Experimenting with a minimum turn-count filter (say 5, 10, 15, 20) while selecting training conversations in the training phase can help increase the number of topics learned. It can also help discard conversations which are too short to predict topics from.

Why is training count smaller than conversation count?

The training volume count is the number of conversations used for training the topic model after downsampling the provided conversation data during the training phase.

During training, the conversations that don't have long enough utterances from the customer or are too short get filtered out. After the model is trained, the sum of the training volume in the CCAI Insights console represents the training/post-filtered conversation set.

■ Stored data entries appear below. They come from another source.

Relaxed structures: P63mc CdS(10-10) on Fm-3m CaS(100)

3 cells of CdS(10-10) on 5 of CaS(100), with [1-210] along [011]; the film is strained by −0.9% and −3.1% in the plane and +2.6% along its normal. The learned potential PET-MAD placed the film on the substrate, for up to three pairs of terminations. DFT then relaxed up to 6 Å on each side of the interface, with the rest of the substrate held and the rest of the film rigid, and the same atoms of each slab alone.

The interface (35 Ca, 36 Cd and 71 S atoms), relaxed in r2SCAN+rVV10:
142
Lattice="4.0193 0 0 0 20.0965 0 0 0 53.76" pbc="T T F"
S 2.013 2.008 7.093
S 2.013 6.027 7.093
S 2.013 10.046 7.093
S 2.013 14.066 7.093
S 2.013 18.085 7.093
Ca 0.003 4.017 7.174
Ca 0.003 8.036 7.174
Ca 0.003 12.055 7.174
Ca 0.003 16.074 7.174
Ca 0.003 20.094 7.174
Ca 2.012 2.009 9.933
Ca 2.012 6.028 9.933
Ca 2.012 10.048 9.933
Ca 2.012 14.067 9.933
Ca 2.012 18.086 9.933
S 0.001 -0.001 9.967
S 0.001 4.019 9.967
S 0.001 8.038 9.967
S 0.001 12.057 9.967
S 0.001 16.076 9.967
Ca 0 0 12.79
S 2.01 2.01 12.79
Ca 0 4.019 12.79
S 2.01 6.029 12.79
Ca 0 8.039 12.79
S 2.01 10.048 12.79
Ca 0 12.058 12.79
S 2.01 14.068 12.79
Ca 0 16.077 12.79
S 2.01 18.087 12.79
S 0 0 15.632
Ca 2.01 2.01 15.632
S 0 4.019 15.632
Ca 2.01 6.029 15.632
S 0 8.039 15.632
Ca 2.01 10.048 15.632
S 0 12.058 15.632
Ca 2.01 14.068 15.632
S 0 16.077 15.632
Ca 2.01 18.087 15.632
Ca 0 0 18.474
S 2.01 2.01 18.474
Ca 0 4.019 18.474
S 2.01 6.029 18.474
Ca 0 8.039 18.474
S 2.01 10.048 18.474
Ca 0 12.058 18.474
S 2.01 14.068 18.474
Ca 0 16.077 18.474
S 2.01 18.087 18.474
Ca 2.017 14.089 21.22
Ca 2.007 1.973 21.284
S 4.015 4.026 21.258
Ca 1.999 6.019 21.343
S 4.017 12.026 21.291
S 0.006 16.116 21.282
Ca 2.005 18.083 21.334
S 4.016 20.066 21.337
Ca 1.993 10.062 21.376
S 4.003 8.043 21.453
S 2.074 14.142 23.874
S 2.02 2.015 24.041
Ca 3.994 3.882 23.993
Ca 0.009 12.28 24.096
Ca 0.025 15.985 24.108
Ca 0.008 0.056 24.224
S 2.007 5.858 24.24
S 1.987 18.014 24.326
Ca 4.004 7.997 24.357
S 1.943 10.16 24.426
S 0.572 13.5 26.724
S 0.716 0.342 26.921
Cd 1.422 5.111 26.905
Cd 1.244 11.037 26.863
Cd 1.257 18.019 26.94
S 0.661 7.444 27.006
S 3.293 3.814 27.888
Cd 2.587 14.34 27.952
S 3.195 16.887 28.026
Cd 2.725 1.278 28.055
S 3.199 10.469 28.257
Cd 2.671 8.038 28.372
S 2.872 0.349 30.432
Cd 2.902 4.405 30.385
S 2.866 13.828 30.435
Cd 2.898 17.873 30.4
S 2.874 6.936 30.577
Cd 2.884 11.344 30.589
Cd 0.881 1.164 31.73
Cd 0.881 7.862 31.73
Cd 0.881 14.561 31.73
S 0.881 3.708 31.764
S 0.881 10.407 31.764
S 0.881 17.106 31.764
S 0.882 0.355 34.127
S 0.882 7.054 34.127
S 0.882 13.753 34.127
Cd 0.881 4.512 34.159
Cd 0.881 11.21 34.159
Cd 0.881 17.909 34.159
Cd 2.891 1.164 35.417
Cd 2.891 7.862 35.417
Cd 2.891 14.561 35.417
S 2.89 3.708 35.45
S 2.89 10.407 35.45
S 2.89 17.106 35.45
S 2.892 0.355 37.813
Cd 2.891 4.512 37.846
S 2.892 7.054 37.813
Cd 2.891 11.21 37.846
S 2.892 13.753 37.813
Cd 2.891 17.909 37.846
Cd 0.881 1.164 39.103
S 0.881 3.708 39.137
Cd 0.881 7.862 39.103
S 0.881 10.407 39.137
Cd 0.881 14.561 39.103
S 0.881 17.106 39.137
S 0.882 0.355 41.499
Cd 0.881 4.512 41.532
S 0.882 7.054 41.499
Cd 0.881 11.21 41.532
S 0.882 13.753 41.499
Cd 0.881 17.909 41.532
Cd 2.892 1.238 42.71
Cd 2.892 7.937 42.71
Cd 2.892 14.636 42.71
S 2.891 3.763 42.866
S 2.891 10.461 42.866
S 2.891 17.16 42.866
S 2.893 0.423 45.121
S 2.893 7.122 45.121
S 2.893 13.82 45.121
Cd 2.895 4.558 45.337
Cd 2.895 11.256 45.337
Cd 2.895 17.955 45.337
Cd 0.882 1.671 45.852
Cd 0.882 8.37 45.852
Cd 0.882 15.069 45.852
S 0.885 3.919 46.679
S 0.885 10.618 46.679
S 0.885 17.317 46.679

The strained slab of P63mc CdS(10-10) alone (36 Cd and 36 S atoms), relaxed in r2SCAN+rVV10:
72
Lattice="4.0193 0 0 0 20.0965 0 0 0 33.6" pbc="T T F"
S 0.877 0.562 6.755
S 0.877 7.261 6.756
S 0.877 13.96 6.755
Cd 0.874 5.013 7.58
Cd 0.874 11.712 7.578
Cd 0.874 18.409 7.579
Cd 2.887 1.201 8.092
Cd 2.887 7.899 8.093
Cd 2.887 14.598 8.092
S 2.884 3.764 8.312
S 2.885 10.461 8.311
S 2.885 17.16 8.312
S 2.884 0.404 10.562
S 2.884 7.103 10.562
S 2.884 13.801 10.562
Cd 2.883 4.58 10.72
Cd 2.883 11.278 10.719
Cd 2.883 17.977 10.719
Cd 0.874 1.152 11.896
S 0.873 3.696 11.93
Cd 0.874 7.851 11.896
S 0.873 10.395 11.93
Cd 0.874 14.55 11.896
S 0.873 17.094 11.93
S 0.875 0.344 14.293
Cd 0.874 4.5 14.325
S 0.875 7.042 14.293
Cd 0.874 11.199 14.325
S 0.875 13.741 14.293
Cd 0.874 17.898 14.325
Cd 2.883 1.152 15.583
S 2.883 3.696 15.616
Cd 2.883 7.851 15.583
S 2.883 10.395 15.616
Cd 2.883 14.55 15.583
S 2.883 17.094 15.616
S 2.884 0.344 17.979
Cd 2.883 4.5 18.012
S 2.884 7.042 17.979
Cd 2.883 11.199 18.012
S 2.884 13.741 17.979
Cd 2.883 17.898 18.012
Cd 0.874 1.152 19.269
S 0.873 3.696 19.303
Cd 0.874 7.851 19.269
S 0.873 10.395 19.303
Cd 0.874 14.55 19.269
S 0.873 17.094 19.303
S 0.875 0.344 21.666
Cd 0.874 4.5 21.698
S 0.875 7.042 21.666
Cd 0.874 11.199 21.698
S 0.875 13.741 21.666
Cd 0.874 17.898 21.698
Cd 2.884 1.227 22.876
Cd 2.884 7.926 22.876
Cd 2.884 14.625 22.876
S 2.884 3.751 23.032
S 2.884 10.45 23.032
S 2.884 17.149 23.032
S 2.886 0.411 25.288
S 2.886 7.11 25.288
S 2.886 13.809 25.288
Cd 2.888 4.546 25.503
Cd 2.888 11.245 25.503
Cd 2.888 17.944 25.503
Cd 0.875 1.659 26.018
Cd 0.875 8.358 26.018
Cd 0.875 15.057 26.018
S 0.878 3.907 26.845
S 0.878 10.606 26.845
S 0.878 17.305 26.845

Why does my model have more topics than the provided custom ones?

Depending on the model size, additional topics can be added to the model outputs. Model size impacts topic number in the output, but the actual number depends on the real topics learned in the model.

If you train a model with a "More fine" model size and expect it to learn up to 350 topics, but you bring only 30 custom topics into the training, you might see in the model outputs that only 32 topics are trained. This is because the model is trained on conversations with about 30 topics, not 350.